Using the entries below, show all lines with the string "spacing".

Stored data entries
- Opening Delimiter -

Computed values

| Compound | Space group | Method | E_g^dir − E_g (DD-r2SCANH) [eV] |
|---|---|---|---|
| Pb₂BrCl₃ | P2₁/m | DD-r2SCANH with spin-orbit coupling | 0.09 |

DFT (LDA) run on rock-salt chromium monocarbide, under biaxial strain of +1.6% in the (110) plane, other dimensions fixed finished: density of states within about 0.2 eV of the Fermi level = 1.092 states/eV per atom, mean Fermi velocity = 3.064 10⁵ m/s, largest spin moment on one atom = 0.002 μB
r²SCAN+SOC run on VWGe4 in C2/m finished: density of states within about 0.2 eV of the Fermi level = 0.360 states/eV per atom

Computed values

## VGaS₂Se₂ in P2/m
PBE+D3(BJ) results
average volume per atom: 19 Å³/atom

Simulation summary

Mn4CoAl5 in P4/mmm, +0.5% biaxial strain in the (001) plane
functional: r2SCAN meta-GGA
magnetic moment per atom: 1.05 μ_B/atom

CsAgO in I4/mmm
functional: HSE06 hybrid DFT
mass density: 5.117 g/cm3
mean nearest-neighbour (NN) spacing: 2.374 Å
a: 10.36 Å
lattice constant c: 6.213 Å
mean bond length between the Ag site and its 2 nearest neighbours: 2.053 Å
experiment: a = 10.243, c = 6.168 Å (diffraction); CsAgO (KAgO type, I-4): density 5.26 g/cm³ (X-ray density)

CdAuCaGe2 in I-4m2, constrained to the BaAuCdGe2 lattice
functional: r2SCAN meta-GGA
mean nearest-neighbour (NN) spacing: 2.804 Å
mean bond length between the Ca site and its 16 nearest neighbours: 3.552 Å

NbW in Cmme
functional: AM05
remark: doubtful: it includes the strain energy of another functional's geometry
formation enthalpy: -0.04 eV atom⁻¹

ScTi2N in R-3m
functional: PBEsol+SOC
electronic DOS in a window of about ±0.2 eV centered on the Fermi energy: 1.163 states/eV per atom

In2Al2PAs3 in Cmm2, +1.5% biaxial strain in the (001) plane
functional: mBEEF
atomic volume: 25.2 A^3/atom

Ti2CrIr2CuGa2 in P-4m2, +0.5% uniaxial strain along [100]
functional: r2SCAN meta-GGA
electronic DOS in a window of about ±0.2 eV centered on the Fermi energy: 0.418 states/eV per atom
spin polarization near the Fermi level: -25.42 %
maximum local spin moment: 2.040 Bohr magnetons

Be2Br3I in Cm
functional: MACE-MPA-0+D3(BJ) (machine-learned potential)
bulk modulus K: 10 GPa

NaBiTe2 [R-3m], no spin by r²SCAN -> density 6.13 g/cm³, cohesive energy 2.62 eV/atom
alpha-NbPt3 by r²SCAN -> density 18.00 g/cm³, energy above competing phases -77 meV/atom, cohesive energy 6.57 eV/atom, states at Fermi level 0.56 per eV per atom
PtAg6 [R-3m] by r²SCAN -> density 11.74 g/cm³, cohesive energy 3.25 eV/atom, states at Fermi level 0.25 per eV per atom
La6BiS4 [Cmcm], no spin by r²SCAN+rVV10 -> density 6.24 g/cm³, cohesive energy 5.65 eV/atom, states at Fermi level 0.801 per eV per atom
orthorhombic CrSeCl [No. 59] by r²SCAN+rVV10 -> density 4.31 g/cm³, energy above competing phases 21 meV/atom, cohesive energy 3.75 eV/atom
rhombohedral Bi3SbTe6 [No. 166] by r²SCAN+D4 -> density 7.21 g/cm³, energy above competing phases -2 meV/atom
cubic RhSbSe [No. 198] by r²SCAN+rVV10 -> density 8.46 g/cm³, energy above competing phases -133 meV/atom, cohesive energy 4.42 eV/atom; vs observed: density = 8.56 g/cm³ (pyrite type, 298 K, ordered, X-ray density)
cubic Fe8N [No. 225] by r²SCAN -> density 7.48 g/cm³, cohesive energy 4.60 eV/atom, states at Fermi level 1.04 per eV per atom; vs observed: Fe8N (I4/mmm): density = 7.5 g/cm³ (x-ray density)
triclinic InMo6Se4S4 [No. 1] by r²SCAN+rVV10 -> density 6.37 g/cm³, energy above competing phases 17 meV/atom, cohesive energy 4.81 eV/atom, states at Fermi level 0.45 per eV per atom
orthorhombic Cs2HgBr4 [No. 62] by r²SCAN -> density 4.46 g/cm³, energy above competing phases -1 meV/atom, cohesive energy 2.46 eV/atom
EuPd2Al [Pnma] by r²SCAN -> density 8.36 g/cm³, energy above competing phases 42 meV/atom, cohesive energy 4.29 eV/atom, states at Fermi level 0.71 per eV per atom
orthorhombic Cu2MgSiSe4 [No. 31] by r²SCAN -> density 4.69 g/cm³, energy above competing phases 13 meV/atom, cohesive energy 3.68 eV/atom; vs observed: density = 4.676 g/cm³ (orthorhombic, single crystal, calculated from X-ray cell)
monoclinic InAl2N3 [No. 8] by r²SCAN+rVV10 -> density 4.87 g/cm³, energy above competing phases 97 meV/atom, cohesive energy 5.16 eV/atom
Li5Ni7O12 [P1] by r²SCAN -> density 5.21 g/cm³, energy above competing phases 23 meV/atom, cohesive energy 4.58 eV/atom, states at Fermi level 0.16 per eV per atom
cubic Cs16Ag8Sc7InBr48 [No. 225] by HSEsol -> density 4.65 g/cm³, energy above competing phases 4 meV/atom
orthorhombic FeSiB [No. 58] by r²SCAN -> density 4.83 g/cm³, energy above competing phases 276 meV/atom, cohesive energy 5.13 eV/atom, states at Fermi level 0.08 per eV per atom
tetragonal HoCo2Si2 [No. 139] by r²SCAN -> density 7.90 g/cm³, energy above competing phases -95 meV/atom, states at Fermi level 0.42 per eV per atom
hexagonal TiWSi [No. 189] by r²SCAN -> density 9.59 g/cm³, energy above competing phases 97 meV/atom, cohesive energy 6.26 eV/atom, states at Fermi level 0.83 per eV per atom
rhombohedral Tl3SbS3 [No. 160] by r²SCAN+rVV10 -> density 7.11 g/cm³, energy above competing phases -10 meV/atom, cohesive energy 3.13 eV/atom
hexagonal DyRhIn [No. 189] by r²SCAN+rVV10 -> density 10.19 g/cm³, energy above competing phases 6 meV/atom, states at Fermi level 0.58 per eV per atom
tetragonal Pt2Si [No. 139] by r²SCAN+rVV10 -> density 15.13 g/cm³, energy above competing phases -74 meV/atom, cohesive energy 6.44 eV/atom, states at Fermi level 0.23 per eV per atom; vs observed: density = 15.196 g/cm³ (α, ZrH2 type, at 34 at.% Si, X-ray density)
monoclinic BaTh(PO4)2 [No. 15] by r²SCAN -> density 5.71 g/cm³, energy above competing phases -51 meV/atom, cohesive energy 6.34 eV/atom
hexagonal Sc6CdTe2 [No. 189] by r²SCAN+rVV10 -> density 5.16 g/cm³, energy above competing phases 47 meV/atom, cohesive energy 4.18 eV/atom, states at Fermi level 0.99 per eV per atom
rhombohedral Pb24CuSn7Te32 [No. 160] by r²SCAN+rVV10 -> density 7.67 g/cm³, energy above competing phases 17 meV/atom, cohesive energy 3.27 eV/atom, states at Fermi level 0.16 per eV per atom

- Closing Delimiter -

Problem solution
mean nearest-neighbour (NN) spacing: 2.374 Å
mean nearest-neighbour (NN) spacing: 2.804 Å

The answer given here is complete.